An idea that until recently was believed to be part of a science fiction movie is about to become a reality! British military scientists are developing an invisible tank that uses a technology known as “e-camouflage” which is believed to be ready for battle within five years.

Invisibility will be possible due to sophisticated electronic sensors attached to the armored vehicles, which will project images of the surrounding environment on the outside of the vehicle, thereby making it merge with the battlefield landscape.

The images formed on the tank’s hull will also have the ability to change in accordance with the changing environment, insuring that the vehicle will remain disguised (unlike conventional camouflage), which will enable the tanks to escape attacks more easily.
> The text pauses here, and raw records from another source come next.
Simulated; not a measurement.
{"formula": "Sc2TaCo2", "space_group": "Immm", "property": "plasma frequency and Fermi velocity", "method": {"name": "r²SCAN", "program": "The DFT code and BoltzTraP2 26.3.1", "known_error": "In our tests on 28 metals, its plasma frequencies missed the measured ones by 13% in the median and were mostly too high, most of all in the magnets Fe and FeSn, at 1.7 and 2.6 times the measured."}, "notes": ["BoltzTraP2 interpolated the bands from 2613 irreducible k-points. The sums over the Fermi surface are at 300 K, without spin–orbit coupling. The plasma frequency is Drude's, unscreened. All electrons are taken to have one mean free path λ, which isn't calculated. Correlations that make electrons heavier are left out.", "These are the figures of the magnetic order that is given, and can change much with that order.", "The remaining notes are on the crystal's structure and ground state.", "r²SCAN puts the magnetic metals Cr, Fe and Co too low in energy beside many of their compounds, so one that has been made can seem unstable, most of all where that element is among its competing phases."], "caution": "The crystal's structure or ground state is in some doubt; see the notes after the results.", "structure": {"cell": {"a": 3.838, "b": 5.215, "c": 8.403}, "sites": [["Sc", "4i", 0, 0, 0.2927], ["Ta", "2b", 0, 0.5, 0.5], ["Co", "4g", 0, 0.2858, 0]], "relaxed_in": "r²SCAN", "starting_structure": "a calculated one from the Alexandria database"}, "values": {"plasma_frequency_eV": 3.36, "rms_fermi_velocity_1e5_m_per_s": 3.52, "resistivity_times_mean_free_path_1e-16_ohm_m2": 17.2, "lowest_plasma_frequency_eV": 1.92, "highest_plasma_frequency_eV": 4.65, "resistivity_times_mean_free_path_along_best_axis_1e-16_ohm_m2": 9.55, "resistivity_times_mean_free_path_along_worst_axis_1e-16_ohm_m2": 38.3}, "ground_state": {"method": "r²SCAN", "program": "dft", "energy_above_hull_meV_per_atom": 133, "magnetic_order": "antiferromagnetic", "kind_of_order_is_decided_in_this_method": false}, "notes_on_the_results": {"notes": ["The plasma frequency is 4.65 eV along b, 2.91 along a and 1.92 along c, with a root mean square of 3.36. On their own k-mesh, these sums have 0.58 states per eV and atom at the Fermi level.", "The resistivity times λ is 9.55 × 10⁻¹⁶ Ω m² along b, 23.0 along a and 38.3 along c, with a harmonic mean of 17.2.", "The remaining notes are on the crystal's structure and ground state.", "The magnetic order is undecided, since the lowest states are too close to rank with confidence. DFT often gives a metal weak moments that the real one lacks, so this one's may not be real."]}, "run_times": {"this_property": ["r²SCAN single point with band energies, 12 runs (10 atoms, 540 k-points, spin-polarised): from 42 s (bands at 128 k-points) to 63 s (bands at 522 k-points) on 16 vCPUs (AMD EPYC), summing to 11 min.", "BoltzTraP2, band interpolation and Boltzmann transport, 4 runs (10 atoms): from 7 s (20 bands, 128 irreducible k-points) to 46 s (20 bands, 2,613 irreducible k-points) on 4 vCPUs (AMD EPYC), summing to 72 s.", "Together these used 2.9 vCPU-hours."]}}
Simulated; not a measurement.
{"formula": "SrCa5Cd4", "space_group": "P4/mmm", "property": "optical response and colour of a metal", "method": {"name": "r²SCAN", "program": "dft", "known_error": "In our tests on 21 metals, its reflectance near 633 nm missed the measured one by 4 percentage points in the median, but by 19 to 28 in copper, TiN and AuAl₂, and in an earlier test by 38 in VN."}, "notes": ["The spectrum is that of independent particles, without local fields or spin–orbit coupling. The free electrons' damping isn't calculated, but taken as 0.1 eV. The transitions between bands are smeared by 0.1 eV, and their lifetimes, which would smooth peaks and dips, are left out.", "A reflectance is a flat surface's at normal incidence, and the colour is that of its mirror reflection in daylight. They and ε are means over polarisations. The film is free-standing and has that mean ε, and the sunlight is AM1.5G. The sphere is far smaller than the wavelength, and a value for a range is a mean over photon energy.", "The lowest plasmon is taken as the first energy at which ε₁ rises through zero with an ε₂ under 2, or under 5 if that zero is sharp. The strongest peak of energy loss can lie far higher. Over 8 eV ε₁ often grazes zero, so the plasmon can be many eV wide, and another zero could have counted. Its energy hasn't been tested against measurement."], "structure": {"cell": {"a": 3.862, "c": 21.396}, "sites": [["Sr", "1a", 0, 0, 0], ["Ca", "1d", 0.5, 0.5, 0.5], ["Ca", "2h", 0.5, 0.5, 0.1489], ["Ca", "2h", 0.5, 0.5, 0.3239], ["Cd", "2g", 0, 0, 0.2345], ["Cd", "2g", 0, 0, 0.4123]], "relaxed_in": "r²SCAN", "starting_structure": "a calculated one from the Alexandria database"}, "values": {"unscreened_plasma_energy_of_free_electrons_eV": 4.66, "least_unscreened_plasma_energy_over_polarisations_eV": 3.98, "polarisation_of_plasmon_and_onset": "across c", "lowest_plasmon_eV": 8.57, "interband_onset_eV": null, "reflectance_percent": {"450 nm": 51, "550 nm": 54, "633 nm": 62, "650 nm": 64}, "permittivity_at_633_nm": {"ε1": -5.9, "ε2": 6.4}, "interband_ε2": {"0.5 eV": 52, "0.75 eV": 17, "1 eV": 8.9, "1.25 eV": 7.5, "1.5 eV": 8.6, "2 eV": 6.2, "3 eV": 4.8, "5 eV": 2.3}, "plasmonic_quality_−ε1/ε2_at_633_nm": 0.92, "colour_CIELAB": {"L*": 79, "a*": 3, "b*": 4, "C*": 5}, "sunlight_absorbed_by_an_opaque_piece_percent": 31, "daylight_through_a_10_nm_film_percent": 50, "width_of_hyperbolic_range_eV": 0.0, "absorption_of_a_small_sphere_in_water_um2_per_um3": {"400 to 700 nm": 43, "700 to 1350 nm": 6.9}, "mean_interband_ε2_from_800_to_2500_nm": 15}, "ground_state": {"method": "r²SCAN", "program": "dft", "energy_above_hull_meV_per_atom": 14, "magnetic_order": "none"}, "notes_on_the_results": {"notes": ["The free electrons' plasma energy is 4.66 eV (5.0 across c and 4.0 along c). The plasmon is given for light polarised across c, where the crystal conducts best. With the transitions between bands, the lowest plasmon lies at 8.57 eV, where that polarisation's ε₁ rises through zero and ε₂, with the free electrons' part, is 0.51.", "Up to 8 eV, the mean ε₂ of the transitions between bands has a local peak of 2.8 at 5.6 eV. For light polarised across c, the ε₂ of the transitions between bands is already over 1 at 0.3 eV, the lowest energy that is looked at, so no onset is given. A clear window, in which it stays under 1 just above the plasmon, is looked for only where the plasmon lies under 5 eV.", "At 633 nm, depending on the polarisation, it reflects 58% across c and 68% along c, a contrast of 10 points.", "Between 0.5 and 5 eV, a small sphere of it in water absorbs with its most prominent peak at 4.84 eV, where its cross-section for each volume is 137 μm² per μm³ and ε is −1.8 + 2.5i. The sphere's plasmon needs ε₁ near −3.5 and a small ε₂."]}, "run_times": {"this_property": ["r²SCAN single point with independent-particle optics (10 atoms, 196 k-points, 190 bands, k·p interpolation between the k-points): 4.0 min on 4 vCPUs (Intel Xeon)."]}}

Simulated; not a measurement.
{"formula": "Y2CuN", "space_group": "Cmcm", "property": "plasma frequency and Fermi velocity", "method": {"name": "r²SCAN", "program": "The DFT code and BoltzTraP2 26.3.1", "known_error": "In our tests on 28 metals, its plasma frequencies missed the measured ones by 13% in the median and were mostly too high, most of all in the magnets Fe and FeSn, at 1.7 and 2.6 times the measured."}, "notes": ["BoltzTraP2 interpolated the bands from 265 irreducible k-points. The sums over the Fermi surface are at 300 K, without spin–orbit coupling. The plasma frequency is Drude's, unscreened. All electrons are taken to have one mean free path λ, which isn't calculated. Correlations that make electrons heavier are left out.", "These are the figures of the magnetic order that is given, and can change much with that order."], "caution": "The crystal's structure or ground state is in some doubt; see the notes after the results.", "structure": {"cell": {"a": 3.509, "b": 16.967, "c": 4.822}, "sites": [["Y", "4c", 0, 0.0911, 0.25], ["Y", "4c", 0, 0.2939, 0.25], ["Cu", "4c", 0, 0.4639, 0.25], ["N", "4c", 0, 0.698, 0.25]], "relaxed_in": "r²SCAN", "starting_structure": "a guess, made by putting other elements into a known structure and scaling its cell"}, "values": {"plasma_frequency_eV": 2.5, "rms_fermi_velocity_1e5_m_per_s": 3.09, "resistivity_times_mean_free_path_1e-16_ohm_m2": 27.5, "lowest_plasma_frequency_eV": 1.74, "highest_plasma_frequency_eV": 3.02, "resistivity_times_mean_free_path_along_best_axis_1e-16_ohm_m2": 17.8, "resistivity_times_mean_free_path_along_worst_axis_1e-16_ohm_m2": 56.5, "spin_polarisation_of_current_percent": -20}, "ground_state": {"method": "r²SCAN", "program": "dft", "energy_above_hull_meV_per_atom": 112, "magnetic_order": "ferromagnetic", "kind_of_order_is_decided_in_this_method": false}, "notes_on_the_results": {"notes": ["The plasma frequency is 3.02 eV along c, 2.55 along a and 1.74 along b, with a root mean square of 2.50.", "The resistivity times λ is 17.8 × 10⁻¹⁶ Ω m² along c, 28.3 along a and 56.5 along b, with a harmonic mean of 27.5.", "The mean plasma frequency is 1.58 eV for the majority spin and 1.93 eV for the minority spin, which add in squares. In these sums the two spins have 0.11 and 0.33 states per eV and atom, with root-mean-square velocities of 3.86 and 2.78 × 10⁵ m/s. With one relaxation time, the current's spin polarisation is 20%, in favour of the minority spin.", "The remaining notes are on the crystal's structure and ground state.", "The magnetic order is undecided, since the lowest states are too close to rank with confidence. DFT often gives a metal weak moments that the real one lacks, so this one's may not be real."]}, "run_times": {"this_property": ["r²SCAN single point with band energies, 3 runs (8 atoms, 640 k-points, spin-polarised): from 20 s (bands at 108 k-points) to 29 s (bands at 320 k-points) on 16 vCPUs (AMD EPYC), summing to 69 s.", "BoltzTraP2, band interpolation and Boltzmann transport, 2 runs (8 atoms): 5 s (9 bands, 265 irreducible k-points) and 6 s (8 bands, 108 irreducible k-points) on 4 vCPUs (AMD EPYC).", "Together these used 19 vCPU-minutes."]}}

Scientists at the British defense company BAE Systems believe the technology will be ready for use within five years. This technology is part of the “Future Protected Vehicle” project, which is developing new military technologies including “biometric integration”.

This technology will be using advanced computer programs to scan and analyze crowds and suspicious behavior or inappropriate clothing in order to locate potential threats like suicide bombers, in addition to seeking individuals on Wanted Lists by using face or iris recognition.

Meanwhile the scientists’ innovations at BAE Systems aims to increase troop protection do not stop here, as they are close to developing a transparent armor that will be tougher than bullet-proof glass, which will be used on the sides of the tanks in order to improve visibility.

That should make BII layouts interesting.

2 thoughts on “Invisible Tanks?”

  1. Per your recent post on our British allies, I thought that they were emptying their motorpools of tanks altogether, rendering them “invisibile.”
    That said, since pretty much all modern anti-tank systems use thermal systems to “see” heat signatures, how does more effective camouflage in the visible spectrum help them?

    1. I’m with Esli on this one. Pretty useless if it doesn’t cover the IR spectrum. I think I used the “day” sight on the Bradley about 5% of the time. We used the thermals almost exclusively, because targets really “pop out” from the background.